Required action:
Say how many lines in the entries below mention "r²SCAN", with no other words.

Exercise data:
§ §

According to PBE, the (100) surface of PdNiGe [No. 129] (7.2 Å slab) (remark: doubtful: it includes the strain energy of another functional's geometry) has a γ_surf of 1.58 J/m^2.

Calculated properties

According to r²SCAN, Ti4IrRh3As4 (No. 215) has a formation energy from the elements of -1.01 eV/atom.

According to r²SCAN, IrCo2Ni2Al5 (R3m) has an electronic density of states near the Fermi level (within about 0.2 eV) of 0.227 states/eV per atom, a near-EF spin polarization of 46.70 % and a highest spin magnetic moment among all atomic sites of 1.137 μB.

When W2Mo2S3Se5 in Pm (+1.2% biaxial strain in the (001) plane) is calculated with HSE06@PBE, the calculated direct band gap is 1.644 eV. When Sn₃ZnO₄ in No. 25 (+2% biaxial strain in the (001) plane) is calculated with PBE0@PBE, the calculated direct band gap is 3.142 eV. When silica in No. 5 is calculated with DFT (LDA), the calculated direct band gap is 6.728 eV. In experiments on SiO2 (P42/mnm), the optical gap is 8.75 eV (single crystal, 290 K, optical absorption threshold). When cubic perovskite yttrium orthoaluminate (at 5 GPa) is calculated with GW (G0W0@PBE), the calculated direct band gap is 5.368 eV.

Computed values

interstitial F at the (114)[1-10] symmetric tilt grain boundary in C11b MoSi2, most stable site, one solute atom per 0.81 nm² | r2SCAN | distance from the F solute to the nearest Si atom: 1.62 Å | QTAIM charge of the F solute: -0.98 e | V_Voronoi of the F solute: 12.5 Å3
the gas-phase reaction BH2(NH2) → BH + NH3 | ωB97M-V//PBE0-D3(BJ) (remark: not checked against measurements; the saddle lies below the separated products; the program warned about an electronic state) | enthalpy of activation at 298 K (one step): 453.1 kJ/mol | one-step activation free energy at 298 K and 1 bar: 450 kJ/mol | one-step activation free energy at 500 K and 1 bar: 447 kJ/mol | one-step activation free energy at 700 K and 1 bar: 445 kJ/mol
(Sc_Ga, V_N) defect pair at the 180° domain wall parallel to (21-30) in hexagonal wurtzite GaN, kinked IDB*, kink spacing 2½ cells, migrating by kink motion, charge state +1, defect at fractional coordinates (0.333, 0.667, 0) and (0.333, 0.667, -0.5) of the nonpolar parent cell, one defect per 87 Å² of wall | HSE06 on r2SCAN+rVV10 geometries (remark: not checked against measurements; uncorrected for its images' field, which can attract the wall) | energy of attraction between the defect and the domain wall (negative if they repel): 0.424 eV | absolute energy difference between the two domains: 0.012 eV
an isolated pair of neutral Ag and Ir atoms, lowest electronic state found, spin-unrestricted | scalar-relativistic CCSD(T) (remark: unlike r2SCAN's) | excess of α over β electrons at an interatomic distance of 0.9 Å: 0.00 | excess of α over β electrons at an interatomic distance of 1.4 Å: 0.00 | excess of α over β electrons at an interatomic distance of 1.5 Å: 0.00 | excess of α over β electrons at an interatomic distance of 1.6 Å: 0.00
amorphous 4:2:3 indium-gallium-zinc oxide, O atom (neighbours In at 2.05 Å (which has 4 O), In at 2.07 Å (6 O), In at 2.10 Å (5 O); 2.6 Å from the defect) at an O vacancy (charge 0; the missing O was bonded to 1 In, 1 Ga and 1 Zn; nearest metals Ga at 1.5 Å, Zn at 1.6 Å, In at 2.1 Å, In at 3.2 Å and In at 3.4 Å), 1 eV line broadening, absolute energy scale set by the measured peak of ZnO | r2SCAN with a full core hole (remark: such values missed their lab check; a learned potential made the glass) | oxygen K-edge photoabsorption onset (defined by σ reaching 0.25 Mb): 531.19 eV | centroid energy of the O K-edge absorption spectrum between 528 and 548 eV: 538.46 eV | O K-edge XANES peak energy (peak 1 of 4): 532.6 eV | O K-edge XAS peak position (peak 2 of 4): 536.0 eV | energy of the 3rd of 4 peaks in the O K-edge XAS spectrum: 538.0 eV | O K-edge NEXAFS peak position (4th of 4): 547.2 eV
wurtzite-type AlN with boron substituted on 16.7% of the cation sites, (0001)-oriented film at +3% biaxial strain, single Al40B8N48 special quasirandom structure | r2SCAN+rVV10 (remark: not checked against measurements) | longitudinal bulk acoustic wave velocity along the c axis, open circuit: 10.88 km/s
Cl2 adsorption complex on clean W(110), coverage 0.88 per nm², reacted: split into 2 × Cl (on W), 1 Cl-Cl bond opened | vdW-DF2 (remark: the same calculation in r2SCAN+rVV10 missed its lab check) | energy of reactive adsorption from the gas phase, negative for exothermic adsorption: -5.02 eV
Si DB backed by three O atoms near the Si0.75Ge0.25(001)/SiO2 interface, Si0.75Ge0.25 strained to Si, 3.6 Å into the amorphous SiO2 from interface 2, total charge 0, reaction: Si-H + H2O → Si-OH + H2 | r2SCAN (remark: one path at one site in one model; the products have a lower arrangement; only H's modes are counted; not checked against measurements) | zero-point energy correction to the forward activation energy, with hydrogen: -0.149 eV | zero-point correction to the forward migration or reaction barrier for ²H: -0.105 eV | ΔE_ZPE,rev (H): 0.018 eV | ΔZPE of the reverse barrier with deuterium: 0.013 eV | change in reaction energy due to zero-point energy, for hydrogen: -0.167 eV | zero-point energy correction to the reaction energy, with deuterium: -0.118 eV
amorphous InGaZnO4 (cooled at 270 K/ps), O atom (bonded to 2 In and 1 Ga; 3.85 Å from the defect) at interstitial H (charge -1; as H on metal; nearest metals Zn at 1.7 Å, In at 1.8 Å, Ga at 3.0 Å, Zn at 3.0 Å and Ga at 3.5 Å) | r2SCAN (remark: not checked against measurements; a learned potential made the glass; usually not the lowest form at this charge; without the cell's charged background, about 0.2 eV higher per unit of positive charge; with the core hole its sign may differ) | initial-state O 1s core-level shift (CLS) from the mean O binding energy in the defect-free film: -0.73 eV | ΔEB(O 1s, initial state) with respect to the same site in the defect-free cell: -0.04 eV
c-elemental silicon, molybdenum in an interstitial position, charge +1, spin 1/2, about C3v symmetry, nucleus: Mo with 10 Si at 2.43 to 2.80 Å, part of the defect and with the most spin | r2SCAN on HSE06 geometries (remark: not checked against measurements; sensitive to the k-mesh) | CQ(⁹⁵Mo): -1.09 MHz
gas-phase dissociative ionization e⁻ + AlMe2(NH3) → AlMe(NH3)⁺ + CH3 + 2 e⁻ | B2GP-PLYP-D3(BJ)//ωB97X-D3(BJ) (remark: not checked against measurements) | thermochemical onset at 0 K: 8.44 eV
gaseous Ni(CO)2(NMe3), name: dicarbonyl(trimethylamine)nickel | ωB97M-V//ωB97X-D3(BJ) (remark: more diffuse functions might bind the anion more; the ion is at best metastable) | contribution of carbon 2p atomic orbitals to the molecular orbital holding the excess electron in the relaxed anion: 58 % | contribution of oxygen 2p atomic orbitals to the molecular orbital holding the excess electron in the relaxed anion: 19 % | excess-electron MO fraction outside the free atoms' occupied AO shells (optimized anion): 18 % | rms radius of the added electron's orbital at the anion equilibrium geometry: 2.5 Å
T-phase (P42/nmc) Hf0.5Zr0.5O2 (101) film with 5 layers of metal ions and vacuum on both sides, indices based on a 3.6 × 3.6 × 5.2 Å unit cell, layered Hf/Zr ordering, 6 adsorbed H2O per face, 45 Å² surface cell | r2SCAN+rVV10 (remark: not checked against measurements; some molecules are loosely bound and turn easily; sensitive to the arrangement of H) | ⟨M–O⟩ bond length of 3-coordinated O at the higher-vacuum-level termination: 2.08 Å | average Bader charge of O bonded to 3 cations at the surface with the higher vacuum level: -1.29 e | ⟨M–O⟩ bond length of 4-coordinated O at the higher-vacuum-level termination: 2.24 Å | average Bader charge of O bonded to 4 cations at the surface with the higher vacuum level: -1.33 e | average bond distance d_avg on the higher-vacuum-level face for OH coordinated by 1 cation: 2.13 Å | mean QTAIM charge of OH bonded to 1 cation at the surface with the higher vacuum energy level: -0.69 e
peroxide O-O bond arising from self-trapping of holes (net charge +2) in the amorphous Ga2O3 network, on atoms no more than a few Å from an O site at the VB top that originally had 1.80 Å, 1.87 Å and 2.13 Å bonds to Ga | HSE06 (remark: a learned potential made the glass; not checked against measurements, and a related check on crystals missed; a single hole may be bound too weakly; one site in one model) | defect correlation energy U_eff: -1.03 eV
amorphous 1:2:1 indium-gallium-zinc oxide, Ga atom (with a share of the trapped electrons; neighbours O at 1.89, 1.94 and 1.95 Å; nearest metal In at 2.81 Å; 1.81 Å from the defect) at an O vacancy holding one H (charge -1; as H on metal; the missing O was bonded to 1 In, 2 Ga and 1 Zn; nearest metals Ga at 1.8 Å, In at 2.0 Å, In at 2.2 Å, Zn at 2.5 Å and In at 3.2 Å) | HSE06 ΔSCF on r2SCAN geometries (remark: not checked against measurements; a learned potential made the glass; the structure isn't a minimum in HSE06; metals trap two of the electrons, and in HSE06 such forms are almost never as stable as charge +1; without the cell's charged background, about 0.2 eV higher per unit of positive charge) | Ga 2p BE shift vs. mean Ga BE of the defect-free film: -0.87 eV
praseodymium-doped HfO2 in the polar Pca2_1 phase, Pr on 12.5% of cation sites with compensating V_O on 3.12% of O sites, σ = 0, single SQS configuration, Hf28Pr4O62 | r2SCAN+rVV10 (remark: the polar phase is strongly distorted) | crystallographic density: 9.911 g/cm³ | effective polar vibrational mode frequency: 274 cm^-1
the gas-phase dissociative ionization e⁻ + Ru(Me-amd)2(CO) → Ru(Me-amd)(CO) + Me-amd⁺ (rearranged) + 2 e⁻, Me-amd: N,N'-dimethylacetamidinato | ωB97M-V//ωB97X-D3(BJ) (remark: not checked against measurements) | thermochemical onset at 0 K: 11.71 eV
the gas-phase dissociative ionization e⁻ + AlH(NiPr2) → Al(NiPr2)⁺ + H + 2 e⁻ | PBE0-D3(BJ)//ωB97X-D3(BJ) (remark: not checked against measurements) | thermochemical onset at 0 K: 9.02 eV
C8H4O4²⁻ binding to [Ru(H2O)6]³⁺ in water to give [Ru(C8H5O4)(OH)(H2O)4]⁺ with release of H2O, ligand, in any protonation state: phthalate | r2SCAN-D4/SMD//B3LYP-D4 with no outer waters (remark: the same calculation in ωB97M-V/SMD missed its lab check; the method's mean absolute error on like measurements is 8.8 log units) | common logarithm of the equilibrium binding constant at 25 °C: 27.6
the reaction SiI3CH2CHCH2* → SiI2CH2CHCH2* + I* on Ni-terminated δ-Ni2Si(100) (axes b < a < c) | harmonic transition-state theory on RPBE//rev-vdW-DF2 | lg(k_fwd/s⁻¹) at 200 °C: 7.3 | lg(k_fwd/s⁻¹) at 300 °C: 8.3 | lg(k_fwd/s⁻¹) at 400 °C: 8.9 | log10 of the backward rate constant in site⁻¹ s⁻¹ at 300 °C and unit coverages: -9.2 | log10 γ at 300 °C, γ = reaction probability per gas-surface collision: -5.4
Al(CH3CH(CH3)O)(N(CH3)2)2 adsorbed on Al-terminated γ-TiAl(110) | detailed balance with unit sticking on r2SCAN+rVV10//rev-vdW-DF2 (remark: the same calculation in rev-vdW-DF2 missed its lab check on binding energies; the slab's lower magnetic state isn't used) | log10 of the rate constant for desorption in s⁻¹ at 200 °C: -13.3 | log10 of the rate constant for desorption in s⁻¹ at 300 °C: -7.2 | log10 of the rate constant for desorption in s⁻¹ at 400 °C: -3.0
scandium trialuminide (Al3Sc) in Pm-3m, No. 221, tungsten on an aluminum site at an antiphase domain boundary lying on (111), 1/2[1-10] translation across the fault plane | r2SCAN (VASP) (remark: not checked against measurements) | E_seg at the site nearest the fault plane, negative for binding: -0.049 eV | segregation energy at the lowest-energy site near the fault (negative = bound): -1.020 eV | change in the fault energy per 1% of sites (of the Al sites, estimated for a dilute random solution): -9.7 mJ/m²
cobalt monosilicide (CoSi) in P2_13, No. 198, jump of one matrix cobalt atom into an adjacent vacant cobalt site, 2.7 Å hop along (0.21, -0.29, 0.5) in fractional coordinates | r2SCAN + a wind-force scattering model (remark: this method missed its lab check; the scattering model may not suit this case; may be far off, as the crystal has few carriers; its sign is often wrong in transition metals) | wind effective charge–resistivity product K for current along the hop direction (negative if the atom is pushed with the electrons): -610 uOhm cm
NH2/NH-terminated amorphous Si3N4 (4.3 NH2/nm², 4.3 NH/nm²), WCl5 adsorbed on a full inhibitor layer of acetic acid (bound by AcOH + NH2* → C2H3O2* + NH3; 4.3 per nm²), less one molecule per cell,, 1.16 nm² of surface per supercell | HSE06-D3(BJ)//r2SCAN+rVV10 (remark: not checked against measurements; one patch of a glass that a learned potential made; the slab has a lower form) | molecular E_ads, negative for exothermic adsorption: -1.30 eV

§ §

Output of the task:
2